They argue this is because the major functions of gas in the electricity system – to provide baseload power and manage energy supply/demand fluctuations – can now be provided at a cheaper cost by solar and wind power, and pumped hydro and batteries, respectively.

“The idea [that gas is required] … to meet our energy requirements is now somewhat questionable,” McConnell told InDaily.

The report cites a statement from energy generator AGL that “the National Electricity Market …. in Australia could transition directly from being dominated by coal-fired baseload to being dominated by storable renewables”.

“…the energy transition we have all been anticipating will skip big baseload gas as a major component of the NEM’s base-load generation and instead largely be a case of moving from big coal to big renewable.”

The Melbourne University report – which was “supported” by the Wilderness Society and Lock The Gate, a lobby group against coal seam gas extraction on agricultural land – also finds that the gas supply shortage the Australian Energy Market Operator (AEMO) warned about earlier this year “is very unlikely to occur”. It was this projected shortage that prompted Prime Minister Malcolm Turnbull’s announcement of a potential cap on gas exports.

“Our research finds that although a ‘gas-price crisis’ exists in eastern Australia, a gas-supply shortfall is very unlikely to occur,” the Melbourne University report says.

“Because the modelled supply gap is an annual imbalance, over the course of a modelled year, any extra gas supply or demand reduction acts to narrow or even completely close the gap…

“We find it necessary to challenge AEMO’s urgent warning of nearly- imminent gas shortfalls and AEMO’s limited array of ‘potential solutions’.

“We find that AEMO focussed attention on a very small, very unlikely, and ultimately short-lived gas-supply shortfall concern.”

McConnell said the lack of a significant supply shortfall raised questions about the State Government’s energy security target, which he said favoured gas generators by explicitly excluding battery storage, and about policies aimed at increasing gas supply.

As part of its $550 million energy plan, announced earlier this year, the State Government announced farmers would receive a share of royalties from coal seam gas extraction on their properties.

“The idea that expanding supply will necessarily reduce wholesale [electricity] prices is sort of a furphy,” said McConnell.

But Energy Minister Tom Koutsantonis told InDaily: “There is absolutely a shortage of affordable gas in Australia, created by gas exploration and development bans in Victoria, NSW and the Northern Territory, which is driving up power prices across the National Electricity Market.

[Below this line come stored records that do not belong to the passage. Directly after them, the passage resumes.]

Computed values

crystal	symmetry	theory	unit cell dimension a [Å]	unit cell dimension b [Å]	lattice constant c [Å]	crystallographic density Dx [g cm⁻³]	mean NN distance [Å]	β (conventional cell) [°]
Mg2CdSe3	Cc	DFT-HSE06	7.365	12.76	7.372	4.049	2.589	109.5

Calculated properties

the gas-phase ligand exchange Al(CH3)2Cl + SiH2Cl2 → Al(CH3)Cl2 + SiH2ClCH3 was studied in PW6B95-D3(BJ)//ωB97X-D3(BJ) (remark: not checked against measurements), where its activation enthalpy at 298 K relative to the separated reactants on the singlet surface equals 61.8 kJ/mol. Within PBE0-D3(BJ), the gas-phase reaction GeCl3(NEt2) → GeHCl3 + EtN=CHMe (remark: not checked against measurements) is found to have a ΔH^‡(298 K), single step of 262.0 kJ/mol and a Δ‡S (one step, 298 K, 1 bar) of -6 J/(mol K). the gas-phase reaction Ga(vinyl)Cl2 → GaHCl2 + C2H2 was studied in ωB97M-V//PBE0-D3(BJ) (remark: not checked against measurements), where its ΔH^‡(298 K), single step equals 251.4 kJ/mol, its Δ‡G (one step, 298 K, 1 bar) equals 253 kJ/mol, its Δ‡G (one step, 500 K, 1 bar) equals 253 kJ/mol and its Δ‡G (one step, 700 K, 1 bar) equals 253 kJ/mol. Within PBE0-D3(BJ)//ωB97X-D3(BJ), the gas-phase reaction C6H5NH2 + Si(OH)(OSiH3)3 → H2O + Si(OSiH3)3(NHC6H5) (second reactant: a molecular model of a lone silanol; surface modeled: silica) (remark: not checked against measurements) is found to have an activation enthalpy at 298 K relative to the separated reactants on the singlet surface of 102.2 kJ/mol. Within PBE0-D3(BJ), the gas-phase reaction GeCl3(NEt2) → GeCl3(NHEt) + C2H4 (remark: not checked against measurements) is found to have a ΔH^‡(298 K), single step of 284.9 kJ/mol and a Δ‡S (one step, 298 K, 1 bar) of -1 J/(mol K). the gas-phase oxidative addition of H2O to Ru(CO)3 to form RuH(OH)(CO)3 was studied in PW6B95-D3(BJ)//ωB97X-D3(BJ) (remark: the same calculation in ωB97M-V missed its lab check on activation energies), where its activation enthalpy at 298 K relative to the separated reactants on the singlet surface equals -2.4 kJ/mol. Within r2SCAN-D4//PBE0-D3(BJ), the gas-phase reaction Al(EtCp)Cl2 → Al(CH3)Cl2 + cyclo[C(CH2)CHCHCHCH] (remark: the same calculation in ωB97M-V missed its lab check on main-group barriers; a bond opens before this saddle, over an unknown barrier) is found to have a ΔH‡_298 (single step) of 184.2 kJ/mol. the gas-phase reaction AlH2(MeCp) → AlH3 + cyclo[C(CH2)CHCHCHCH] was studied in optB88-vdW//PBE0-D3(BJ) (remark: the same calculation in ωB97M-V missed its lab check on main-group barriers; the saddle lies below the separated products; a bond opens before this saddle, over an unknown barrier), where its ΔH‡_298 (single step) equals 154.8 kJ/mol. the gas-phase reaction WO2I2 + H2 → WO2HI + HI was studied in ωB97M(2)//PBE0-D3(BJ) (remark: not checked against measurements), where its enthalpy of activation at 298 K (one step, relative to separated reactants) equals 152.3 kJ/mol. Within PBE0-D3(BJ), the gas-phase reaction GaH2(NEt2) → GaH + HNEt2 (remark: not checked against measurements) is found to have a ΔH^‡(298 K), single step of 232.2 kJ/mol and a Δ‡S (one step, 298 K, 1 bar) of 4 J/(mol K). Within PW6B95-D3(BJ)//ωB97X-D3(BJ), the homogeneous gas reaction in which NbF5 and SiH2Cl2 swap ligands to yield NbHF4 and SiHCl2F (remark: not checked against measurements) is found to have an activation enthalpy at 298 K relative to the separated reactants on the singlet surface of 55.7 kJ/mol. the gas-phase reaction WCl5 + SiH3NHSiH3 → W(N(SiH3)2)Cl4 + HCl (second reactant: a molecular model of an imide bridge; surface modeled: silicon nitride) was studied in PBE0-D3(BJ)//ωB97X-D3(BJ) (ωB97X-V for some structures) (remark: not checked against measurements; strong spin-orbit coupling is left out), where its 298 K activation enthalpy for the doublet channel measured from the separated-reactant asymptote equals 14.5 kJ/mol. gas-phase silyl group transfer between Al(CH3)2Cl and SiH2Cl2 producing Al(SiHCl2)(CH3)Cl and CH4 was studied in CCSD(T)//ωB97X-D3(BJ) (remark: not checked against measurements), where its activation enthalpy at 298 K relative to the separated reactants on the singlet surface equals 150.0 kJ/mol. Within PBE0-D3(BJ), the gas-phase reaction Bi(OMe)3 + H2O → Bi(OH)(OMe)2 + MeOH (remark: not checked against measurements; the barrier from the reactants' complex may be much higher) is found to have an enthalpy of activation at 298 K (one step, relative to separated reactants) of 10.9 kJ/mol and an activation entropy at 298 K and 1 bar for a single step, relative to separated reactants of -145 J/(mol K). Within PW6B95-D3(BJ)//ωB97X-D3(BJ), the homogeneous gas reaction in which TiF4 and SiH2Cl2 swap ligands to yield TiHF3 and SiHCl2F (remark: not checked against measurements) is found to have an activation enthalpy at 298 K relative to the separated reactants on the singlet surface of 82.1 kJ/mol. Within PBE0-D3(BJ)//ωB97M-V, the gas-phase reaction RuCpEt(CO)2 + NH3 → RuEt(NH2)(CO)2 + CpH (remark: not checked against measurements; the saddle lies below the separated products; the barrier from the reactants' complex may be much higher) is found to have an enthalpy of activation at 298 K (one step, relative to separated reactants) of 149.4 kJ/mol. the gas-phase oxidative addition of Si2H6 to W(CO)5 to form W(SiH3)2(CO)5 was studied in r2SCAN-D4//ωB97X-D3(BJ) (ωB97X-V for some structures) (remark: the same calculation in ωB97M-V missed its lab check on activation energies), where its activation enthalpy at 298 K relative to the separated reactants on the singlet surface equals -19.4 kJ/mol. the gas-phase reaction Si(CH3)3(NHSi(CH3)3) + Si(OH)(OSiH3)3 → Si(CH3)3(OSi(OSiH3)3) + Si(CH3)3(NH2) (second reactant: a molecular model of a lone silanol; surface modeled: silica) was studied in ωB97M-V//ωB97X-D3(BJ) (remark: not checked against measurements), where its activation enthalpy at 298 K relative to the separated reactants on the singlet surface equals 49.1 kJ/mol. Within r2SCAN-D4//PBE0-D3(BJ), the gas-phase reaction B(NEt2)3 + H2O → B(NEt2)2(OH) + HNEt2 (remark: not checked against measurements; the barrier from the reactants' complex may be much higher) is found to have an enthalpy of activation at 298 K (one step, relative to separated reactants) of 91.4 kJ/mol. the gas-phase addition MoO2Cl2 + Si2H6 → MoO(SiH3O)(SiH3)Cl2 was studied in PBE0-D3(BJ)//ωB97X-D3(BJ) (remark: not checked against measurements), where its activation enthalpy at 298 K relative to the separated reactants on the singlet surface equals 117.0 kJ/mol. Within r2SCAN-D4//ωB97X-D3(BJ), the gas-phase abstraction SiH4 + H → SiH3 + H2 (remark: the same calculation in ωB97M-V missed its lab check on activation energies) is found to have a 298 K activation enthalpy for the doublet channel measured from the separated-reactant asymptote of -11.5 kJ/mol. the gas-phase reaction SeH(hmds) → Se + SiMe3(NHSiMe3) (hmds: bis(trimethylsilyl)amido) was studied in r2SCAN-D4//PBE0-D3(BJ) (remark: not checked against measurements; the products need a change of spin), where its ΔH^‡(298 K), single step equals 129.7 kJ/mol. the gas-phase reaction Ru(cymene) + Si(OH)4 → RuH(OSi(OH)3)(cymene) (second reactant: a molecular model of a silanol, in a model with no Si-H; surface modeled: silica; cymene: p-cymene) was studied in ωB97M-V//ωB97X-D3(BJ) (ωB97X-V for some structures) (remark: not checked against measurements; another of the model's groups binds in the highest saddle, which may lie too low), where its activation enthalpy at 298 K relative to the separated reactants on the singlet surface equals -32.9 kJ/mol. the gas-phase oxidative addition of Si2H6 to Ru(CO)4 to form Ru(SiH3)2(CO)4 was studied in ωB97M-V//ωB97X-D3(BJ) (remark: this method missed its lab check on activation energies), where its activation enthalpy at 298 K relative to the separated reactants on the singlet surface equals -17.2 kJ/mol. Within ωB97M-V//ωB97X-D3(BJ), the gas-phase abstraction Ir(EtCp)(chd) + H → Ir(cyclo[CH2CHCHCHCHCH])(EtCp) + H2 (chd: 1,3-cyclohexadiene) (remark: this method missed its lab check on activation energies) is found to have a 298 K activation enthalpy for the doublet channel measured from the separated-reactant asymptote of 16.3 kJ/mol. Within r2SCAN-D4//ωB97X-D3(BJ), the gas-phase reaction RuO4 + SiH3NHSiH3 → RuO3(N(SiH3)2)(OH) (second reactant: a molecular model of an imide bridge; surface modeled: silicon nitride) (remark: not checked against measurements; spin-contaminated; part of the path wasn't followed, so the barrier may be higher) is found to have an activation enthalpy at 298 K relative to the separated reactants on the singlet surface of 104.6 kJ/mol. the gas-phase reaction Ti(NHEt)(NMe2)3 → Ti(NH2)(NMe2)3 + C2H4 was studied in PBE0-D3(BJ) (remark: not checked against measurements), where its ΔH^‡(298 K), single step equals 263.0 kJ/mol and its Δ‡S (one step, 298 K, 1 bar) equals -9 J/(mol K). Within ωB97M-V//ωB97X-D3(BJ), the gas-phase reaction Hf(CH3O)3Cp + B(OH)(OSiH3)2 → Hf(OB(OSiH3)2)(CH3O)2Cp + CH3OH (second reactant: a molecular model of boron's hydroxyl; surface modeled: silica) (remark: not checked against measurements; the saddle lies below the separated products) is found to have an activation enthalpy at 298 K relative to the separated reactants on the singlet surface of -25.5 kJ/mol. the gas-phase reaction SiH3(OPh) → SiH2 + phenol was studied in ωB97M(2)//PBE0-D3(BJ) (remark: not checked against measurements), where its ΔH^‡(298 K), single step equals 329.1 kJ/mol. the gas-phase reaction CH3C(O)OH + Si(OCH3)(OSiH3)3 → Si(OH)(OSiH3)3 + CH3OC(CH3)O (second reactant: a molecular model of a methoxy group; surface modeled: silica) was studied in PBE0-D3(BJ)//ωB97X-D3(BJ) (remark: not checked against measurements), where its activation enthalpy at 298 K relative to the separated reactants on the singlet surface equals 237.6 kJ/mol. Within ωB97M-V//ωB97X-D3(BJ), the gas-phase abstraction RhCl3 + SiH3 → RhCl2 + SiH3Cl (remark: this method missed its lab check on activation energies; a ground state's spin is unsure) is found to have a 298 K activation enthalpy for the doublet channel measured from the separated-reactant asymptote of -246.0 kJ/mol. the gas-phase reaction NiCl2 + H2 → NiHCl + HCl was studied in ωB97M(2)//ωB97M-V (remark: not checked against measurements; the saddle lies below the separated products; oxidative addition wasn't searched), where its enthalpy of activation at 298 K (one step, relative to separated reactants) equals 114.3 kJ/mol.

Simulation summary

Task: estimate the r²SCAN result for the 30° Shockley partial in ZnS in F-43m (Burgers vector 1/6⟨112⟩, line along ⟨110⟩, glide plane (111), core structure: glide set, unreconstructed, dipole array with cores 18 Å apart) (remark: not checked against measurements).
Answer: shortest Zn-S bond (at the S core) 2.24 Å and longest Zn-S bond (at the S core) 2.51 Å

Calculated properties

Al3BN2Sb2 (Pm) was studied in BEEF-vdW, where its computed E_g equals 0.00 eV.
Li2Ba2SbBi (P-6m2) was studied in PET-MAD-S 1.6 (machine-learned potential) (remark: without LO-TO splitting), where its maximum zone-center phonon frequency (no LO-TO splitting) equals 317 cm^-1.
HgF (I4/mmm) (at p = 1.5 GPa) was studied in r²SCAN+D3(BJ) (remark: doubtful: two programs disagree under rev-vdW-DF2), where its computed E_g equals 1.28 eV.
Within r²SCAN+SOC, BiGa₂Pd₈ (C2/m) (remark: doubtful: it includes the strain energy of another functional's geometry) is found to have an E_f of -0.41 eV atom⁻¹.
F2Mg(121) (Pbca, No. 61) by r²SCAN → VBM depth below vacuum 8.92 eV
BaO9V4(100) (P2/c, No. 13) by r2SCAN+U → VBM depth below vacuum 3.58 eV
PbMgF6 (R-3), (01-12) surface by r2SCAN+rVV10 → VBM depth below vacuum 10.46 eV
Ni3O8SbZn2(100) (P4332, No. 212) by r²SCAN → VBM depth below vacuum 5.23 eV
MgCd4Te5 (P3m1), (11-20) surface by r2SCAN+rVV10 → VBM depth below vacuum 5.66 eV
Bi2MgO6(213) (P42/mnm, No. 136) by r²SCAN → VBM depth below vacuum 6.30 eV
KCd4As3 (R-3m), (10-14) surface by r²SCAN → VBM depth below vacuum 3.88 eV
GaMoO4(100) (I41md, No. 109) by r2SCAN+U+rVV10 → VBM depth below vacuum 6.11 eV
Sr2Cr2F10·H2O (Cmce), (001) surface by r2SCAN+U → VBM depth below vacuum 6.76 eV
NbS3-I (P-1), (001) surface by r2SCAN+rVV10 → VBM depth below vacuum 5.08 eV
O6P4(310) (I-43m, No. 217) by r2SCAN+rVV10 → VBM depth below vacuum 6.76 eV
rhombohedral FLaO(0001) (R-3m, No. 166) by r²SCAN → VBM depth below vacuum 6.01 eV
BiCu3S3(011) (P212121, No. 19) by r2SCAN+rVV10 → VBM depth below vacuum 5.19 eV; vs measured: BiCu3S3 (P212121): ionisation energy = 4.98 eV (XPS)
MgN2Ti(0001) (R-3m, No. 166) by r²SCAN → VBM depth below vacuum 2.38 eV
Sr3Cu2Sc2O5S2 (I4/mmm), (001) surface by r²SCAN → VBM depth below vacuum 5.20 eV
Ag2HgSI2 (Cmc21), (310) surface by r2SCAN+rVV10 → VBM depth below vacuum 6.15 eV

“This shortage will be made worse if Steven Marshall and the Liberals implement their proposed gas ban in the South East.

“The South Australian Government is doing everything we can to promote gas development through exploration grants and our new royalty sharing scheme with landowners, designed to increase the supply of affordable gas to generators and put downward pressure on prices.”

He added that Turnbull’s “gas export policy rewards the bad behaviour of other states and does nothing to address the cause of the problem”.

“Instead, it punishes South Australia by directly targeting SANTOS projects, threatening South Australian jobs.”

The Australian Energy Market Operator told InDaily it stood by the findings of its March report, which warned of gas shortages.

“AEMO stands by its Gas Statement of Opportunities (GSOO) report, which was published in March based on data provided by industry participants,” a spokesperson said.

“Dynamic changes in the gas markets makes data quality and transparency a critical issue.

“Since the publication of the GSOO, AEMO has been working with the industry to develop measures that will provide greater transparency of gas information.

“AEMO will continue to advocate for improved data and information for the integrity of any modelled outcomes.”

The spokesperson said that after it published the GSOO, the operator “requested updated information from producers to ascertain the most up-to-date and accurate production information available and we recognise the move by the gas suppliers and pipeline operators to now change what they will make available to the market to help meet the gas shortfalls projected from the summer of 2018-19”.

“The Australian Energy Market Operator will use this new industry information to provide an update to the GSOO outlook for gas supplies, to be published in May.”